_Quoted passage_
• • •
Regulations
SEBI’s Safety Net Idea is Full of Holes
More silly tinkering with IPO rules
 
Every time the capital market regulator is under pressure to explain why retail investors shun the market, it fishes out the absurd idea of a ‘safety net’ for equity investors. Each time, the safety net has a new name. This time, The Economic Times tells us that its primary market advisory committee (PMAC) will discuss the idea of allowing investors to buy optionally fully convertible debentures (OFCDs) instead of plain vanilla equity. 
 
SEBI (Securities & Exchange Board of India), which celebrated 25 years of its existence with much fanfare in 2014, still does not seem to understand that equity, by its very nature, has to carry a price risk and cannot be converted into a debt-like instrument. Will OFCDs really work? The newspaper reports that OFCDs will have an 18-month tenure and carry bank interest rate (taxable); the money will be kept in an escrow account to meet redemption requirements should they arise. It is not clear if the conversion to equity will be in six months or at the end of 18 months.
• • •
_What is being asked_
According to the article on SEBI's safety net idea, what tenure does the newspaper report that OFCDs will have?
• • •
First-principles data

[r²SCAN] Ba2HoReO6 (Fm-3m): average Ba Bader charge = 1.58 e, average Ho Bader charge = 2.13 e, average Re Bader charge = 2.57 e, average O Bader charge = -1.31 e
[r2SCAN+rVV10] orthorhombic K2CdBr3Cl (#71): average K Bader charge = 0.88 e, average Cd Bader charge = 1.13 e, average Br Bader charge = -0.72 e, average Cl Bader charge = -0.73 e
[r²SCAN] Ti8Bi (I4/mmm): average Ti Bader charge = 0.21 e, average Bi Bader charge = -1.49 e
[r²SCAN] PaOsPO (P4/nmm): average Pa Bader charge = 2.32 e, average Os Bader charge = -0.44 e, average P Bader charge = -0.56 e, average O Bader charge = -1.32 e
[r2SCAN+U] monoclinic LiNiOF2 (#14): average Li Bader charge = 0.91 e, average Ni Bader charge = 1.44 e, average O Bader charge = -0.72 e, average F Bader charge = -0.81 e
[r²SCAN] Rh13Al2 (P-1): average Rh Bader charge = -0.31 e, average Al Bader charge = 2.00 e
[r²SCAN] orthorhombic NbVNi (#74): average Nb Bader charge = 0.66 e, average V Bader charge = 0.37 e, average Ni Bader charge = -1.03 e
[r²SCAN] monoclinic Sc4Nb2Sn3N3 (#15): average Sc Bader charge = 1.59 e, average Nb Bader charge = 1.11 e, average Sn Bader charge = -0.97 e, average N Bader charge = -1.90 e
[r²SCAN] trigonal NbV8W3 (#156): average Nb Bader charge = 0.70 e, average V Bader charge = 0.18 e, average W Bader charge = -0.71 e
[r²SCAN] orthorhombic Sr7Al4Si9 (#42): average Sr Bader charge = 1.35 e, average Al Bader charge = 1.32 e, average Si Bader charge = -1.64 e
[r²SCAN] orthorhombic VCoPt (#63): average V Bader charge = 1.19 e, average Co Bader charge = -0.04 e, average Pt Bader charge = -1.15 e
[r²SCAN] rhombohedral Ag6Zn2Ga3 (#166): average Ag Bader charge = -0.13 e, average Zn Bader charge = 0.21 e, average Ga Bader charge = 0.12 e
[r2SCAN+rVV10] orthorhombic Cs2Cu2ZrS4 (#21): average Cs Bader charge = 0.80 e, average Cu Bader charge = 0.42 e, average Zr Bader charge = 1.92 e, average S Bader charge = -1.09 e
[r2SCAN+rVV10] trigonal Cs3AcU2S9 (#164): average Cs Bader charge = 0.83 e, average Ac Bader charge = 2.07 e, average U Bader charge = 2.19 e, average S Bader charge = -0.99 e
[r2SCAN+rVV10] rhombohedral Zn2In2Se5 (#160): average Zn Bader charge = 0.82 e, average In Bader charge = 1.17 e, average Se Bader charge = -0.80 e
[r²SCAN] tetragonal VNi5In (#123): average V Bader charge = 1.16 e, average Ni Bader charge = -0.30 e, average In Bader charge = 0.36 e
[r²SCAN] cubic BaTaS3 (#221): average Ba Bader charge = 1.55 e, average Ta Bader charge = 2.04 e, average S Bader charge = -1.20 e
[r²SCAN] monoclinic La3Ru2In3 (#12): average La Bader charge = 1.22 e, average Ru Bader charge = -1.06 e, average In Bader charge = -0.52 e
[r2SCAN+rVV10] monoclinic Na2Pa2HfSe6 (#12): average Na Bader charge = 0.86 e, average Pa Bader charge = 1.91 e, average Hf Bader charge = 1.89 e, average Se Bader charge = -1.24 e
[r2SCAN+U] TiNbO4 (Cm): average Ti Bader charge = 2.29 e, average Nb Bader charge = 2.66 e, average O Bader charge = -1.24 e
[r²SCAN] tetragonal HfTiSnO6 (#102): average Hf Bader charge = 2.75 e, average Ti Bader charge = 2.40 e, average Sn Bader charge = 2.61 e, average O Bader charge = -1.30 e
[r2SCAN+rVV10] K3Ac3SnS8 (R-3m): average K Bader charge = 0.82 e, average Ac Bader charge = 2.07 e, average Sn Bader charge = 1.68 e, average S Bader charge = -1.29 e
[r²SCAN] orthorhombic Ba2Pd5Sn3 (#72): average Ba Bader charge = 1.30 e, average Pd Bader charge = -0.67 e, average Sn Bader charge = 0.25 e
[r²SCAN] Bi(SO4)(OH) (P21/c): average Bi Bader charge = 2.16 e, average H Bader charge = 0.62 e, average S Bader charge = 4.08 e, average O Bader charge = -1.37 e
[r2SCAN+rVV10] Rb2CuAuI6 (C2/m): average Rb Bader charge = 0.85 e, average Cu Bader charge = 0.42 e, average Au Bader charge = 0.12 e, average I Bader charge = -0.37 e
[r²SCAN] rhombohedral scandium dihydrogen phosphate (#161): average Sc Bader charge = 2.25 e, average H Bader charge = 0.66 e, average P Bader charge = 3.89 e, average O Bader charge = -1.49 e
[r2SCAN+rVV10] monoclinic C5H5N3OS (#14): average C Bader charge = 0.53 e, average H Bader charge = 0.28 e, average O Bader charge = -1.24 e, average N Bader charge = -1.00 e, average S Bader charge = 0.18 e
[r²SCAN] BaIn4Sn3 (P4/mmm): average Ba Bader charge = 1.30 e, average In Bader charge = -0.03 e, average Sn Bader charge = -0.39 e
[r²SCAN] orthorhombic SrNi2GeN (#63): average Sr Bader charge = 1.41 e, average Ni Bader charge = 0.09 e, average Ge Bader charge = -0.26 e, average N Bader charge = -1.32 e
[r²SCAN] Pt4In (I4/m): average Pt Bader charge = -0.28 e, average In Bader charge = 1.11 e
[r²SCAN] monoclinic RbVOF4 (#14): average Rb Bader charge = 0.94 e, average V Bader charge = 2.46 e, average O Bader charge = -0.72 e, average F Bader charge = -0.67 e
[r²SCAN] rhombohedral Na3Y3NpS8 (#166): average Na Bader charge = 0.87 e, average Y Bader charge = 2.04 e, average Np Bader charge = 2.03 e, average S Bader charge = -1.34 e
• • •
_Task response_
18 months.